With more retailers increasingly creating content as well as curating product, we sat down with a few stores to get the low-down behind their editorial ventures.

Seasoned Highsnobiety readers will have no doubt noticed a growing amount of content emerging from online stores in recent years. From in-house editorials and interviews to print publications and mixtapes, many stores are choosing to expand from product curation into dedicated content. It seems just selling product isn’t enough these days – you have to sell a lifestyle, too.

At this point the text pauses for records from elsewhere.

formula	symmetry	method	result
Ga3MnSc3	C2/m, no. 12	r²SCAN	zz component of the Mn electric-field-gradient tensor in its principal axis system -2.64 ×10²¹ V/m²; Mn quadrupolar asymmetry parameter ηQ 0.94; magnitude of the Mn quadrupole coupling constant 21.1 MHz; highest-frequency Mn NQR line 5.64 MHz
Zr3Rh4Cu	Pmmm	r²SCAN	zz component of the Cu electric-field-gradient tensor in its principal axis system -2.83 ×10²¹ V/m²; Cu quadrupolar asymmetry parameter ηQ 0.05; magnitude of the Cu quadrupole coupling constant 15.0 MHz; highest-frequency Cu NQR line 7.53 MHz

DFT results

Compound; Space group; System; Functional; Electron affinity [eV]
hexagonal AgAuBa2Bi2; #187; (11-20) slab, 10.0 Å thick film; DFT (PBE); 3.2
AlBN2; P3m1; (11-20) surface, 7.1 Å film; HSEsol; 2.1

DFT results

[r2SCAN+rVV10] rhombohedral ordered ZnPSe1.5S1.5 in R-3: net magnetic moment μ = 0.00 Bohr magnetons per atom
[HSE06 hybrid DFT] trigonal potassium gold arsenide K3Au3As2 in P-3m1: calculated smallest direct gap = 2.35 eV
[r2SCAN meta-GGA] orthorhombic potassium lead zirconium fluoride KPbZrF7 in Cmcm: calculated smallest direct gap = 5.53 eV
[r2SCAN meta-GGA] hexagonal hafnium osmium phosphide HfOsP in P-62m: net magnetic moment μ = 0.00 Bohr magnetons per atom
[DFT (PBE)] cubic Ce-Pa compound CePa3 (110) surface in Pm-3m: electron work function = 3.26 eV
[HSE06 hybrid DFT] NaLiMgSe2 in P3m1: calculated smallest direct gap = 3.10 eV, calculated density = 3.14 g/cm³, formation energy ΔEcp relative to the most competing phases = -20 meV per atom
[r2SCAN meta-GGA] monoclinic Ga1 H1 O2 in P21/c: formation energy from the elements = -1.69 eV/atom; vs measured: Ga1 H1 O2 (Pnma): formation enthalpy -705.1 kJ/mol, or -1.827 eV/atom (powder, from solubility measurements and heat-capacity entropy)
[PBEsol] HfO2: monoclinic HfO2 with 1 N, 1 Si and 1 H added, and 1 O removed, in charge state +2, structure eef6aa: net change in energy since the start = 1.04 eV
[r2SCAN meta-GGA] CsCl-type LaIn (111) surface: E_surf = 0.91 J/m²
[HSE06 hybrid DFT] NaGaCl2 in Cmcm: calculated bandgap = 1.93 eV
[r2SCAN+rVV10] hexagonal ytterbium silicide Yb3Si5 (21-31) surface in P-62m: E_surf = 1.31 J/m²
[r2SCAN meta-GGA] 3R-AgScO2, neutral vacant Ag site, Ag-rich limit: defect formation enthalpy ΔHf = 1.77 eV
[r2SCAN meta-GGA] cubic actinium rhodium silicide AcRhSi (110) surface in P213: electron work function = 2.60 eV
[r2SCAN meta-GGA] orthorhombic As2 O7 Zr1 in P212121: calculated density = 3.53 g/cm³, formation energy ΔEcp relative to the most competing phases = 30 meV per atom, E_coh = 5.15 eV/atom
[r2SCAN meta-GGA] tetragonal cesium cadmium chloride Cs3Cd2Cl7 in I4/mmm: formation energy from the elements = -1.88 eV/atom
[DFT (PBE)] tetragonal strontium gold germanide SrAu3Ge (100) surface in P4/nmm: E_surf = 0.55 J/m²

Computed values

GGA-PBEsol gives MnNi2Cu(100) surface (I4/mmm) (thickness t = 7.2 Å) a surface energy of 2.40 J/m².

DFT results

WC run on ordered Ba0.25Ca0.75O in No. 221 finished: Hill shear modulus = 60.30 GPa, Hill-averaged Young's modulus = 150.4 GPa, elastic stiffness c11 = 188.4 GPa, elastic stiffness c12 = 54.54 GPa, elastic stiffness c44 = 56.24 GPa
PET-OMat-S (machine-learned potential) run on EuHCl (europium hydride chloride) in No. 129 finished: cell volume per atom = 19 A^3/atom
PET-OMAD-S (machine-learned potential) run on Al2Co2Ir2CuHf in No. 115, +1.5% isotropic strain within the (001) plane finished: cell volume per atom = 13 A^3/atom
r2SCAN run on Al3BNP3 in Cm finished: shortest B nearest-neighbour distance = 1.619 Å, longest B–neighbour distance in the first coordination sphere = 1.619 Å
PBEsol+DMFT run on NiCoIrV in No. 47 finished: largest lasting magnetic moment of any d shell in the paramagnetic regime = 0.457 μ_B, maximum short-time (τ = 0) d-shell moment = 1.829 μ_B, m*/m_band = 1.621
evGW0@r2SCAN run on WTeO6 in R-3 finished: theoretical band gap E_g = 3.8 eV
r2SCAN run on Sr3Fe2CuO8 in Pmmm finished: density of states within about 0.4 eV of the Fermi energy = 0.167 states/eV per atom, spin polarisation of the electronic states near the Fermi level = 3.25 %, largest single-site spin moment (m_max) = 3.435 μ_B
MACE-MPA-0 (machine-learned potential) run on Hf5CN4 in No. 166 finished: formation energy = -1.7 eV per atom
HSE06 run on Sn2Pd5Ag5 in No. 47 (remark: doubtful: it includes the strain energy of another functional's geometry) finished: formation energy = -0.3 eV per atom
r2SCAN run on AgAuK2Te2 in No. 12 finished: photon energy at which the absorption coefficient reaches 10 μm⁻¹ = 2.062 eV, power reflection coefficient at 589 nm = 27.86 %, real refractive index (589 nm) = 3.120, absorption index k at 589 nm = 0.571, real refractive index (193 nm) = 1.208, absorption index k at 193 nm = 1.269
revPBE0 run on Zn2CdO3 in No. 156, +2.25% isotropic strain within the (10-10) plane finished: theoretical smallest valence-to-conduction band gap at the same k-point = 1.800 eV
HSE06 run on TaScCa2O6 in No. 123 finished: theoretical smallest valence-to-conduction band gap at the same k-point = 3.389 eV
WC run on Ge3Pb5 in No. 42 finished: density of states within about 0.2 eV of the Fermi energy = 0.250 states/eV per atom
r2SCAN run on GaIn2PSb2 in No. 119 finished: Hill shear modulus = 29.62 GPa, Hill-averaged Young's modulus = 75.13 GPa, elastic stiffness c11 = 98.48 GPa, elastic stiffness c12 = 22.02 GPa, elastic stiffness c13 = 40.64 GPa, elastic stiffness c33 = 83.11 GPa
r2SCAN+D3(BJ) run on C7H8Te in No. 4, at the lattice parameters of C7H8Se finished: harmonic average of the effective mass of holes over crystal directions = 2.049 m0
PBEsol run on Ni2La3N6 in No. 139 finished: cell volume per atom = 13 A^3/atom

What’s driving this? We spoke to some retailer friends of ours to get the low-down.

Image from MR PORTER

Perhaps the best example of the retail-editorial crossover is menswear online megastore-cum-magazine MR PORTERThe luxury retailer houses everything from avant-garde Parisian labels to meticulously crafted Italian tailoring and premium lifestyle products, alongside a weekly-updated online journal and print mag which brings their goods to life. Content ranges from expert guides to editorials and interviews with the industry’s leading figures. “We wanted an editorial hub which worked with our retail environment and complemented it, ensuring men would feel comfortable to come, enjoy, learn and shop,” U.S. Editor Dan Rookwood told us. “The whole idea is to combine content and commerce – and to do so in a way that each supports the other…we know from our analytics that this works because readers of our content are higher spenders than non-readers.”

Image from THE NEW ORDER

As one of the Western world’s premier destinations for obscure Japanese imports, HAVEN‘s features and reports give their discerning customer base an in-depth look at the minds behind the store’s brand roster. “We have really strong relationships with a lot of industry leaders that weren’t getting the shine they deserved. Creating our own content helped tell their stories and brand identity,” the store’s co-founder Arthur Chmielewski told us. “For us it is incredibly important to have unique content,” and like many retailers, the store’s editorial content helps them stand out in an increasingly crowded marketplace. “We also have a uniquely HAVEN style that can often be seen in our editorials and styling…Our core customers gravitate towards us because we speak to them instead of the masses.” Not only that, but the store’s editorial direction is set to expand into a fully-fledged print publication in the coming months.

Image from FOTT

Moscow’s FOTT specializes in bringing Western apparel to Russia’s ever-growing menswear market. The store produces a product-centric blog and the occasional video project – like their stylish video report on Moscow’s tuner culture – but the crown jewel of their editorial project is their bi-annual FOTTPAPER print magazine. “The digital format is not as authentic as books or magazines,” the shop’s PR manager Kirill Astrakhantsev told us, “you feel the texture and the smell of the paper, turn the page, look at the pictures. There is physical contact. You can easily concentrate. Physical media creates a different relationship with a customer. That’s why we started FOTTPAPER.” Again, the store’s editorial direction is designed to engage and enrich the customer’s experience. “FOTTPAPER is the essence of our team’s current mood and interests. As our project and our team evolve, we want our customer to feel this vibe.”

Image from MR PORTER

It’s clear, then, that many retailers are finding that editorial content is a great way to not only enrich their customers’ experience and perception of the store, but to boost sales, too. Just as brick-and-mortar retailers are adding experiences such as in-store cafes as a way to keep people shopping, online stores are increasingly turning to content creation as a way to attract customers – and to keep them coming back.

But what does the future hold? Will we soon see a new era where stores and magazines are almost indistinguishable? “I believe, in the luxury fashion sector at least, this is the publishing model of the future” MR PORTER‘s Editor-in-Chief Jeremy Langmead told Business of Fashion, pointing to “a blend of content and commerce talking in realtime to a highly-engaged audience with a finger primed to purchase…more and more retail ventures are going to be launching magazines — print or digital, or both.” We’ll have to wait and see.